Hint: The potential difference between two surfaces is given, the distance between two equipotential surfaces is also given. Potential difference is the dot product of electric field strength with the displacement vector. Substitute the values of potential difference and distance vector to find the electric field strength.

Complete step by step answer:
Equipotential surface is the locus of all points which are at the same potential level. Work done to move a charge from one point to another on the equipotential surface is zero.
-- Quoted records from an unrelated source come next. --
Machine-learning estimates, not calculations

When α-Bi₂Ti₄O₁₁(100) deposited on tetragonal LiOH(001) is calculated with estimated r2SCAN+rVV10, the interface separation energy is 0.23 J m⁻².
We ran estimated r2SCAN+rVV10 on orthorhombic RuB₂(110) deposited on fcc Rh(111) and found that its interface separation energy is 4.55 J m⁻².
We ran estimated r2SCAN+rVV10 on Pm-3m TmIn3(100) on P6222 TaGe2(10-10) and found that its interface separation energy is 2.34 J m⁻².
We ran estimated r2SCAN+rVV10 on I4/mcm Mo2B(101) on P6/mmm SrPd5(10-10) and found that its interface separation energy is 4.24 J m⁻².
When cubic RhSi(100) deposited on cubic HoTe(100) is calculated with estimated r2SCAN+rVV10, the interface separation energy is 1.82 J m⁻².
When Fm-3m Ir(110) on Pnma SrHfO3(001) is calculated with estimated r2SCAN+rVV10 (remark: this method failed a lab check: work of separation), the interface separation energy is 2.05 J m⁻².
When tetragonal Y₂BiO₂(103) deposited on cubic TiW(111) [bcc (111)] is calculated with estimated r2SCAN+rVV10, the interface separation energy is 2.11 J m⁻².
When rhombohedral Ti₅Al₂C₃(0001) deposited on hexagonal Tc(101̄0) is calculated with estimated r2SCAN+rVV10, the interface separation energy is 5.18 J m⁻².
We ran estimated r2SCAN+rVV10 on tetragonal V₃B₂(100) deposited on TiSi₂(010) (Fddd) and found that its interface separation energy is 4.58 J m⁻².
We ran estimated r2SCAN+rVV10 on Fm-3m LaBi(100) on I41md TaAs(103) and found that its interface separation energy is 1.07 J m⁻².
When tetragonal BaTiO₃(100) deposited on cubic AgBr(100) is calculated with estimated r2SCAN+rVV10, the interface separation energy is 0.95 J m⁻².
We ran estimated r2SCAN+rVV10 on Cu3Au(111) on TiSi(210) (FeB structure) (remark: this method has passed no lab check, and failed one on pairs that react) and found that its work of interfacial separation per unit area is 2.83 J m⁻².
When hexagonal LaZn₅(101̄0) deposited on triclinic CaGe₂O₅(100) is calculated with estimated r2SCAN+rVV10 (remark: this method failed a lab check: work of separation), the interface separation energy is 1.17 J m⁻².
We ran estimated r2SCAN+rVV10 on fcc Al(100) deposited on orthorhombic PdSi(111) and found that its interface separation energy is 2.46 J m⁻².
We ran estimated r2SCAN+rVV10 on hexagonal Zn(0001) deposited on tetragonal Ta₅Si₃(110) and found that its interface separation energy is 3.39 J m⁻².
We ran estimated r2SCAN+rVV10 on kagome CoSn(0001) deposited on hexagonal Sc₂O₂S(0001) (remark: this method failed a lab check: work of separation) and found that its interface separation energy is 0.94 J m⁻².
We ran estimated r2SCAN+rVV10 on CsCl-type TmTl(110) deposited on tetragonal Cu₂CdSiTe₄(001) (remark: this method failed a lab check: work of separation) and found that its interface separation energy is 1.35 J m⁻².
We ran estimated r2SCAN+rVV10 on Mg(0001) on MgCO3(10−14) (calcite structure) (remark: this method failed a lab check: a work of adhesion's change between two substrates) and found that its work of interfacial separation per unit area is 0.37 J m⁻².
When orthorhombic Co₂Si(100) deposited on hexagonal LaGa₂(0001) is calculated with estimated r2SCAN+rVV10, the interface separation energy is 3.32 J m⁻².
We ran estimated r2SCAN+rVV10 on tetragonal Co₂B(101) deposited on CsCl-type YbIn(110) and found that its interface separation energy is 2.73 J m⁻².
We ran estimated r2SCAN+rVV10 on Au(111) on a Si-terminated W₅Si₃(110) substrate (remark: this method has passed no lab check, and failed one on pairs that react) and found that its work of interfacial separation per unit area is 2.28 J m⁻².
We ran estimated r2SCAN+rVV10 on Im-3m Fe(100) on Fdd2 Y3Ge5(010) and found that its interface separation energy is 3.1 J m⁻².
When L21 Co₂MnAl(100) deposited on rock-salt LiF(100) is calculated with estimated r2SCAN+rVV10 (remark: this method failed a lab check: work of separation), the interface separation energy is 0.69 J m⁻².
When orthorhombic SrCaSi(001) deposited on tetragonal K₂PdCl₄(100) is calculated with estimated r2SCAN+rVV10, the interface separation energy is 1.06 J m⁻².
We ran estimated r2SCAN+rVV10 on cubic CdSe(110) deposited on pyrite-type PtAs₂(100) and found that its interface separation energy is 0.69 J m⁻².
When trigonal HfTe₂(0001) deposited on tetragonal Nb₃Si₂(100) is calculated with estimated r2SCAN+rVV10, the interface separation energy is 1.54 J m⁻².
We ran estimated r2SCAN+rVV10 on C2/c Cu6Sn5(100) on Pnma Sb2Se3(100) (remark: this method failed a lab check: work of separation) and found that its interface separation energy is 0.55 J m⁻².
When pyrite-type PdAs₂(100) deposited on orthorhombic PtSi(100) is calculated with estimated r2SCAN+rVV10, the interface separation energy is 2.11 J m⁻².
When Fm-3m TaN(100) on R-3m CaGa2As2(11-20) is calculated with estimated r2SCAN+rVV10 (remark: this method failed a lab check: work of separation), the interface separation energy is 1.33 J m⁻².
When C2/m AlNbO4(110) on Fm-3m K2S(110) is calculated with estimated r2SCAN+rVV10, the interface separation energy is 0.77 J m⁻².
When Os(0001) on an InTaO₄(010) substrate is calculated with estimated r2SCAN+rVV10 (remark: this method failed a lab check: a work of adhesion's change between two substrates), the work of interfacial separation per unit area is 1.86 J m⁻².
When hexagonal Nd(0001) deposited on tetragonal AgAlS₂(110) is calculated with estimated r2SCAN+rVV10 (remark: this method failed a lab check: work of separation), the interface separation energy is 1.83 J m⁻².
Machine-learning estimates, not calculations

compound  space group  system  theory  binding energy of the pair in charge state -1 [eV]
monoclinic ZrO2  P21/c  interstitial Cl beside Nb replacing a Zr atom  ML-predicted HSE06  0.37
Surrogate-model predictions

## ordered Hf0.5Zr0.5O2 (space group #7), Ta_Hf-Li_Hf complex, long-range-ordered alloy
estimated hybrid DFT (HSE06) results
remark: shallow levels aren't counted
trap level Et − Ev (3-/4-): 5.47 eV

## alpha-Al2O3 (space group #167), Co_i-Be_i complex
estimated hybrid DFT (HSE06) results
binding energy (positive = bound) for EF at the VBM: -1.64 eV

## zinc-blende AlAs (space group F-43m), C on As's site next to Cl on As's site
ML-predicted hybrid DFT (HSE06) results
binding energy (positive = bound) for EF at the CBM: 0.22 eV

## Si3N4 (space group P63/m), C migration by the interstitial mechanism, β-phase, charge +2
estimated DFT (r2SCAN) results
migration barrier: 0.96 eV

## anatase (TiO2), Na_i-Y_Ti complex
ML-estimated hybrid DFT (HSE06) results
binding energy (positive = bound) for neutral defects: 2.77 eV

## rutile SnO2, Cr interstitial migration, charge state +2
surrogate DFT (r2SCAN) results
migration barrier: 1.01 eV

## rhombohedral perovskite LaAlO3, v_Al-Sn_La complex
surrogate hybrid DFT (HSE06) results
remark: shallow levels aren't counted
trap level Et − Ev (+/2-): 1.01 eV

## alpha-quartz SiO2 (space group P3221), Ba on Si's site next to F on O's site
surrogate hybrid DFT (HSE06) results
remark: shallow levels aren't counted
trap level Et − Ev (0/-): 2.29 eV

## 2H-MoS2 (space group #194), Y_Mo-Ti_Mo complex
estimated hybrid DFT (HSE06) results
binding energy (positive = bound) for neutral defects: 0.39 eV

## BN (space group F-43m), vacancy of N next to interstitial Cr
surrogate hybrid DFT (HSE06) results
binding energy (positive = bound) for v_N^+ + Cr_i^0 -> (v_N-Cr_i)^+: 3.83 eV

## fluorite-type CaF2, vacancy-assisted diffusion of substitutional Br on F sites, charge state -1
surrogate DFT (r2SCAN) results
migration barrier: 3.37 eV

## diamond cubic Si (space group #227), Mn_i-N_Si complex
surrogate hybrid DFT (HSE06) results
binding energy (positive = bound) for EF at midgap: 1.9 eV

## beta-Ga2O3, O_i-v_Ga complex
surrogate hybrid DFT (HSE06) results
binding energy (positive = bound) for neutral defects: 2.35 eV

## 3C-SiC (space group F-43m), In on Si's site next to interstitial Cl
ML-predicted hybrid DFT (HSE06) results
binding energy (positive = bound) for neutral defects: 2.71 eV

## monoclinic HfO2 (space group P21/c), As on O's site next to a vacancy of O
ML-predicted hybrid DFT (HSE06) results
binding energy (positive = bound) for EF at the CBM: 0.64 eV

## zinc-blende GaAs, Re interstitial migration, charge state 0
surrogate hybrid DFT (HSE06) results
migration barrier: 1.09 eV

## ZrSiO4 (space group #141), H_i-Mn_Zr complex
surrogate hybrid DFT (HSE06) results
remark: shallow levels aren't counted
trap level Et − Ev (0/-): 3.09 eV

## zinc-blende Si0.5Ge0.5, Pt_Si-O_Ge complex, long-range-ordered alloy
ML-estimated hybrid DFT (HSE06) results
remark: shallow levels aren't counted
trap level Et − Ev (0/-): 0.76 eV

## wurtzite GaN (space group #186), v_N-v_N complex
surrogate hybrid DFT (HSE06) results
binding energy (positive = bound) for v_N^+ + v_N^+ -> (v_N-v_N)^2+: -0.23 eV

## wurtzite BeO, Sb interstitial migration, charge state +1
surrogate hybrid DFT (HSE06) results
migration barrier: 1.39 eV

## sinoite (Si2N2O), Na_Si-As_O complex
ML-estimated hybrid DFT (HSE06) results
remark: shallow levels aren't counted
trap level Et − Ev (-/2-): 3.52 eV

## cuprite Cu2O, Ni_Cu-Fe_Cu complex
ML-predicted hybrid DFT (HSE06) results
binding energy (positive = bound) for EF at midgap: 0.11 eV

## zinc-blende GaP, Mo interstitial migration, charge state +2
estimated DFT (r2SCAN) results
migration barrier: 1.35 eV

## α-quartz GeO2, Mn_Ge-B_Ge complex
ML-predicted hybrid DFT (HSE06) results
binding energy (positive = bound) for neutral defects: 1.88 eV

## c-In2O3, Sc_In-S_O complex
surrogate hybrid DFT (HSE06) results
binding energy (positive = bound) for EF at midgap: 0.31 eV

## bixbyite Y2O3, Zr_Y-P_O complex
ML-estimated hybrid DFT (HSE06) results
binding energy (positive = bound) for neutral defects: 3.24 eV

## C (space group Fd-3m), Al on C's site next to Cl on C's site
surrogate hybrid DFT (HSE06) results
remark: shallow levels aren't counted
trap level Et − Ev (+/0): 3.17 eV

## zinc-blende InP (space group F-43m), Si on In's site next to interstitial Mn
estimated hybrid DFT (HSE06) results
binding energy (positive = bound) for Si_In^+ + Mn_i^0 + e⁻ -> (Si_In-Mn_i)^0: 0.15 eV

## hexagonal La2O3, Ni_i-v_La complex
estimated hybrid DFT (HSE06) results
remark: shallow levels aren't counted
trap level Et − Ev (+/0): 1.13 eV

## 2H-WSe2 (space group #194), Ti_W-Ag_W complex
estimated hybrid DFT (HSE06) results
remark: shallow levels aren't counted
trap level Et − Ev (2-/3-): 1.26 eV

## InGaZnO4 (space group P2/m), Ge on In's site next to W on Zn's site, an ordered alloy
ML-estimated hybrid DFT (HSE06) results
binding energy (positive = bound) for Ge_In^+ + W_Zn^+ -> (Ge_In-W_Zn)^2+: -0.34 eV

## diamond-cubic Ge (space group Fd-3m), O on Ge's site next to P on Ge's site
ML-predicted hybrid DFT (HSE06) results
binding energy (positive = bound) for O_Ge^2- + P_Ge^+ -> (O_Ge-P_Ge)^-: 1.41 eV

Any surface with the same electric potential at every point is termed as an equipotential surface.
Let $\vartriangle V$ be the potential difference between two equipotential surfaces.
$E$ be the electric field strength
$\vartriangle r$ be the distance between the two equipotential surfaces.
The potential difference is dot product of electric field and distance vector, given as:
$\vartriangle V = - E.\vartriangle r$
The negative sign indicates that work must be done against the field to move the charge apart.
$ \Rightarrow \vartriangle V = - E\vartriangle r\cos \theta $
$ \Rightarrow E = - \dfrac{{\vartriangle V}}{{\vartriangle r\cos \theta }}$
Let us consider the equipotential surface at $10\,cm$ and $20\,cm$ . These surfaces have potential of $20\,V$ and $10\,V$ respectively. Therefore, we can have
$\vartriangle V = 20V - 10V = 10V$ and $\vartriangle r = 20cm - 10cm = 0.1m$
The electric field is perpendicular to the equipotential surface, as shown below

It is clear that the electric field makes an angle of ${120^ \circ }$ with the positive X-axis, $\theta = {120^ \circ }$
Substituting the values, we get
$E = - \dfrac{{10}}{{0.1 \times \cos {{120}^ \circ }}}$
$\cos {120^ \circ } = - \dfrac{1}{2}$
$ \Rightarrow E = - \dfrac{{10}}{{0.1 \times \left( { - \dfrac{1}{2}} \right)}}$
$ \Rightarrow E = 200\,V{m^{ - 1}}$
Thus, the electric field strength is of $200\,V{m^{ - 1}}$ and it is at an angle of ${120^ \circ }$ with X-axis.

So, the correct answer is “Option C”.

Note:
Surfaces which are at same potential are known as equipotential surfaces.
The equipotential surface can be in any shape.
The potential difference is the dot product of the electric field strength and the distance.
The potential difference is taken as negative.